The ruling could have broad ramifications because it raises questions about the future of the Clean Water Act, which prohibits “the discharge of any pollutant” without a permit into “navigable waters,” which it defines, in turn, as “the waters of the United States.”
If the Army Corps rules that a wetland is connected to the “waters of the United States,” then the landowner needs a permit to discharge pollutants. Mining companies and farmers are often at odds with the Army Corps over what constitutes a wetland and whether it is connected to water that comes under the Clean Water Act.

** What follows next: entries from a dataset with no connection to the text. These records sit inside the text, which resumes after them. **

Computed values

## MgSb2F8 (C2/m, monoclinic), 2D sheet, number of layers: 2
HSE06+D3 results
calculated E_gap: 6.35 eV

## CoAuSn4, (10-10) film, about 8 Å thick ({211} on the underlying cubic axes), with In for the outermost Sn
BEEF-vdW results
calculated E_gap: 0.00 eV

## FeRhCoGa (F-43m), (110) surface, 6.2 Å film
HSE06 hybrid DFT results
calculated E_gap: 0.00 eV

## HfAu2Al (P63/mmc, hexagonal), (10-10) slab, film 3.8 angstroms in thickness
HSE06 hybrid DFT results
calculated E_gap: 0.00 eV

## Ba2CdBi2 (Cmc21, orthorhombic), (100) slab, film 5.0 angstroms in thickness
HSEsol results
calculated E_gap: 1.35 eV

## Ba2InPbP, slab cut parallel to the (010) plane, roughly 10 angstroms thick, using the ordered phase's crystallographic axes, outermost indium atoms replaced by aluminum
HSE06 hybrid DFT results
calculated E_gap: 0.56 eV

## Sc2PdGa3 (P63/mmc, hexagonal), (10-10) slab, film 9.1 angstroms in thickness
HSE06 hybrid DFT results
calculated E_gap: 0.00 eV

## As3SbSe2Te4 (Cm, monoclinic)
B1WC results
remark: doubtful: the cell's symmetry or starting geometry may have kept it from a lower structure
calculated E_gap: 0.62 eV

## FePt2Ni (I-4m2), (100) surface, 3.7 Å film
HSE06 hybrid DFT results
calculated E_gap: 0.00 eV

## Sr3SiCl2 (Immm, orthorhombic), (010) slab, film 13.2 angstroms in thickness
HISS results
calculated E_gap: 0.73 eV

## TiNb2Mo3 (Amm2, orthorhombic)
AM05 results
calculated E_gap: 0.00 eV

## Mg2Au2Ag (P4/mbm, tetragonal), (100) slab, film 11.2 angstroms in thickness
HISS results
calculated E_gap: 0.00 eV

## V3SiC (Pnma, orthorhombic), (001) slab, film 22.2 angstroms in thickness
r2SCAN meta-GGA results
calculated E_gap: 0.00 eV

## MgSnBi2 (I-42d, tetragonal)
HSE06 hybrid DFT results
calculated E_gap: 0.00 eV

## Zr4C2O (C2/m, monoclinic)
DFT (PBEsol) results
calculated E_gap: 0.00 eV

## Pt2NiAg (R-3m, rhombohedral), (11-20) slab, film 4.1 angstroms in thickness
HSE06 hybrid DFT results
calculated E_gap: 0.00 eV

## gadolinium sesquisulfide (Pnma, orthorhombic), (001) slab, film 22.6 angstroms in thickness
HSE12 results
calculated E_gap: 1.62 eV
experiment: bulk Gd2S3 (phase not stated): band gap = 2.55 eV

## Hg5S2Te3 (I-4m2, tetragonal)
HSEsol results
calculated E_gap: 0.00 eV

## MgCd2HgSe4 (I-42m, tetragonal)
HSE06 hybrid DFT results
calculated E_gap: 1.58 eV

## AgSbSe3 (C2/m), (100) surface, 13.6 Å film
HSE12s results
calculated E_gap: 0.00 eV

## Cs2CdGeO4 (I-4, tetragonal)
SCAN+rVV10 results
calculated E_gap: 2.96 eV

## Tc2P3, slab cut parallel to the (100) plane, thickness ~10 Å, Sb replacing the outermost P atoms
SCAN+rVV10 results
calculated E_gap: 0.00 eV

## TaCo2B4 (Immm, orthorhombic)
v2-sregTM results
calculated E_gap: 0.00 eV

## ZrTiGe (I4/mmm, tetragonal)
PBEsol+DMFT results
calculated E_gap: 0.00 eV

## TiRh3 (P63/mmc, hexagonal), (0001) slab, film 10.8 angstroms in thickness
rev-vdW-DF2 results
calculated E_gap: 0.00 eV
experiment: bulk TiRh3 (Pm-3m): band gap = 0 eV (a metal, no gap)

## InGa3 (I4/mmm, tetragonal), (100) slab, film 10.2 angstroms in thickness
HISS results
calculated E_gap: 0.00 eV

## orthorhombic barium germanate
r2SCAN meta-GGA results
calculated E_gap: 4.31 eV

## MgGe2O3 (C2/m, monoclinic)
DFT-LDA results
calculated E_gap: 1.88 eV

## Sr2IrCuO6 (I4/m)
HSE06 hybrid DFT results
remark: not the ground state; doubtful
calculated E_gap: 0.89 eV

## ZnAl5 (P2/m)
HSE06 hybrid DFT results
calculated E_gap: 0.00 eV

## Ag2In2GeO6 (C2/m)
DFT (PBEsol) results
calculated E_gap: 0.53 eV

## MnCo4 (I4/m, tetragonal), (110) slab, film 3.9 angstroms in thickness
r2SCAN meta-GGA results
calculated E_gap: 0.00 eV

In the case of U.S. Army Corps of Engineers v. Hawkes Co., three mining companies in Marshall County, Minn., sought a court review on approved judicial determination that a property contained “water of the United States” because its wetlands had a “significant nexus” to the Red River of the North, located some 120 miles away.
Respondents appealed the determination to the Corps’ Mississippi Valley Division commander, who remanded the case for further fact-finding. The Corps then reaffirmed its conclusion and issued a revised judicial determination to that effect.
The respondents then sought judicial review under the Administrative Procedure Act, but the district court dismissed the case for lack of jurisdiction, saying that the revised determination was not “final agency action for which there is no other adequate remedy in a court,” as required by the APA before judicial review.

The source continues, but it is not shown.